WHAT NEEDS TO BE DONE – For the listing below, output exactly the lines from the line with "Formation energy (eV/atom) | PBE" up to and including the line with "Shear modulus (GPa) | PET-MAD-S 1.6 gives 16", and no other lines.

RECORDED INFORMATION –
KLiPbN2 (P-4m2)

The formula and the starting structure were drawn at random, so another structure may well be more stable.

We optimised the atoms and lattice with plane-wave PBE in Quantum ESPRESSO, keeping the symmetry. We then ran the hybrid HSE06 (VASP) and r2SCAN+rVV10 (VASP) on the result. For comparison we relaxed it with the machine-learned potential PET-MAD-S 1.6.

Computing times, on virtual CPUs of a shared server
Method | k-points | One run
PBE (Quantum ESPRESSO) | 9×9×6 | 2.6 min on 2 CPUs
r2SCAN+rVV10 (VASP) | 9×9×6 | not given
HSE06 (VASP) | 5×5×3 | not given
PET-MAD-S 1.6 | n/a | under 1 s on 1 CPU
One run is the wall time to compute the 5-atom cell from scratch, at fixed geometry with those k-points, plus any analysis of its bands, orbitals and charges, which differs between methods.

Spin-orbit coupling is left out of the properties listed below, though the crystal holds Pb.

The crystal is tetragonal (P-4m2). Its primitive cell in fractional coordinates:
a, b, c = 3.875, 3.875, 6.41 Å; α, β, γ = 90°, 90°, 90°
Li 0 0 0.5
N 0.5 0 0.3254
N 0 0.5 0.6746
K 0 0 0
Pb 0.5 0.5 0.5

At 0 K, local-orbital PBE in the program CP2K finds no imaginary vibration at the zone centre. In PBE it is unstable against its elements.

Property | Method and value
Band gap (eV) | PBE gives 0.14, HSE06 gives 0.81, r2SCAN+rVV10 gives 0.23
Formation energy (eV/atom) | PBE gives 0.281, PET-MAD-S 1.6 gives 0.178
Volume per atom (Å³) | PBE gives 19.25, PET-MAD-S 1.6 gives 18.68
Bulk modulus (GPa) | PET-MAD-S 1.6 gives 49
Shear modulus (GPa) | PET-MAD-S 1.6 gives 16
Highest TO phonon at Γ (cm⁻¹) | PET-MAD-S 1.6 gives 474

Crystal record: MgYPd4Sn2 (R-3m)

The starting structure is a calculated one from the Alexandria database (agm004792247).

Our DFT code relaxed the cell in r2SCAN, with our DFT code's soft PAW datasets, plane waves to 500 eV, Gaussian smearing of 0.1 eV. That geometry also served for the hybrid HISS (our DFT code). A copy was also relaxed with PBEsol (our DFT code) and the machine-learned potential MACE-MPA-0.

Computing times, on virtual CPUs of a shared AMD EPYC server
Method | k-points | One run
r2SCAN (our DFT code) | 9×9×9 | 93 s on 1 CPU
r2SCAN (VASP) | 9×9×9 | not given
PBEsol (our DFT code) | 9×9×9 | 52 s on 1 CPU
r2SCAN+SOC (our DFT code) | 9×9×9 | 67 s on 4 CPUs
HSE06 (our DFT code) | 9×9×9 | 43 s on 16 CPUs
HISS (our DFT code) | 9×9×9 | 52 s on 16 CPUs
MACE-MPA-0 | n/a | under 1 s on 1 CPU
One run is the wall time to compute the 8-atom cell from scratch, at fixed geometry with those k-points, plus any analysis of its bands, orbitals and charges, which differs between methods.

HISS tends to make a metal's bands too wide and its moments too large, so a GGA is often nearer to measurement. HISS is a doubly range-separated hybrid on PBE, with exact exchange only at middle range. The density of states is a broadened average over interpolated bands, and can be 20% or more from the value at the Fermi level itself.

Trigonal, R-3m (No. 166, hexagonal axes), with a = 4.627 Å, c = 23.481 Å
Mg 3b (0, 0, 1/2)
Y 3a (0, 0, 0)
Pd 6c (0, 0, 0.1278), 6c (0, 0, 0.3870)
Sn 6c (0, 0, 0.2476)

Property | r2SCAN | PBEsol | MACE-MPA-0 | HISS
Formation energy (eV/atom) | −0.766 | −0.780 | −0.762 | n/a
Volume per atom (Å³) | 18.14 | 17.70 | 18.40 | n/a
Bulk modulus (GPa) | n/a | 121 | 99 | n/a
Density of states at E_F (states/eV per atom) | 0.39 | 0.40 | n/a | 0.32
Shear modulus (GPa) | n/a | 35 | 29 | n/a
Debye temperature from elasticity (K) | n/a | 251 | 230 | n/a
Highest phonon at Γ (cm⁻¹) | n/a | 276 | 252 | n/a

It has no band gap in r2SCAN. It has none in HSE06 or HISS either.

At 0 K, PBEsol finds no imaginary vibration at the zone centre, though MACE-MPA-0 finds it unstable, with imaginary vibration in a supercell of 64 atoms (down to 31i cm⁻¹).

THE ANSWER –
Formation energy (eV/atom) | PBE gives 0.281, PET-MAD-S 1.6 gives 0.178
Volume per atom (Å³) | PBE gives 19.25, PET-MAD-S 1.6 gives 18.68
Bulk modulus (GPa) | PET-MAD-S 1.6 gives 49
Shear modulus (GPa) | PET-MAD-S 1.6 gives 16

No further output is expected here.